Hash Tables

A hash table reduces the search time in a dynamic set to \(O(1)\). Recall that in an unsorted linked list, the worst case search time is \(O(n)\) as the search will need to iterate through each element in the linked list. The hash table reduces the average search time by using a hashing function.

The hashing function maps a set of elements onto a smaller set of elements. For example, consider the the modulus operator. The operation \(n \bmod m\) will reduce a set of size \(n\) into a set of size \(m\). To prove this to yourself, consider that taking the modulus of any number and 10 will yield 10 distinct values.

The hash table stores a set of keys in a smaller set of slots, using the hashing function to map keys to slots. Since the hash table stores more elements than it has slots, the slots of the table must be capable of storing more than one element.
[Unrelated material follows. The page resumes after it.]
Machine-learning estimates, not calculations

Formula & Space group & System & Functional & Remark & Result \\
\hline
4H-SiC & P6$_{3}$mc & Mg–Te defect pair (Mg$_{Si}$–Te$_{Si}$) & surrogate hybrid DFT (HSE06) & shallow levels aren't counted & E(0/+) - E$_{VBM}$ 0.45 eV \\
θ-Al$_{2}$O$_{3}$ & C2/m & interstitial W (W$_{i}$) diffusion, q=0 & surrogate DFT (r2SCAN) & - & migration barrier 0.77 eV \\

A direct address hash table stores linked lists in the slots of the hash table. Specifically, the slots of the hash table are nodes in a linked list. If two elements hash to the same slot, they will both be stored in the linked list which is accessible at that slot.

Load Factor

Let’s say the hash table has \(m\) slots, and is used to store \(n\) elements. There are fewer slots than elements, so \(m < n\). If we define the load factor of the hash table

\[\alpha = \frac{n}{m}\]

The load factor is the average number of values stored in each slot.

Implementation

First, we will need to create nodes of a linked list.

class Node:
  def __init__(self, key, value):
    self.key = key
    self.value = value
    self.prev = None
    self.next = None

Now, let’s construct a hash table with 10 slots. We will use the modulus as our hash function. Inspect the hash method and you will see that the keys 19, 29, and 39 hash to the same slot. We will also construct the insert method for the hash table. Note that since we are inserting the element at the front of the linked list, the insert method has an execution time of \(O(1)\).

class HashTable:
  def __init__(self):
    self.m = 10
    self.h = [None] * self.m

  def hash(self, key):
    return key % self.m

  def insert(self, key, value):
    index = self.hash(key)

    node = Node(key, value)

    if self.h[index]:
      node.next = self.h[index]
      self.h[index].prev = node

    self.h[index] = node

Next, let’s construct the search method. Since the method searches through a linked list, the runtime is dependent on the length of the linked list. Using the definition of the load factor from above, it can be shown that the runtime of search is \(O(1 + \alpha)\). If the load factor is constant, i.e. if the number of slots is proportional to number of elements in the table, we can neglect \(\alpha\) and the runtime simplifies to \(O(1)\).

  def search(self, key):
    index = self.hash(key)

    node = self.h[index]

    if node is None:
      return -1

    while node.key is not key:
      node = node.next
      if node is None:
        return -1

    return node

Finally, let’s construct a delete method. The delete method will search for the key, and if it is present, the key will be deleted from the hash table. The runtime of the delete method will be the runtime of search method plus a constant. If we neglect the constant and hold the load factor constant, the runtime of delete becomes \(O(1)\).

  def delete(self, key):
    node = self.search(key)

    if(node == -1):
      return -1

    if node.prev and node.next:
      node.prev.next = node.next
      node.next.prev = node.prev
    elif node.prev and not node.next:
      node.prev.next = None
    elif node.next and not node.prev:
      index = self.hash(key)
      self.h[index] = node.next
      node.next.prev = None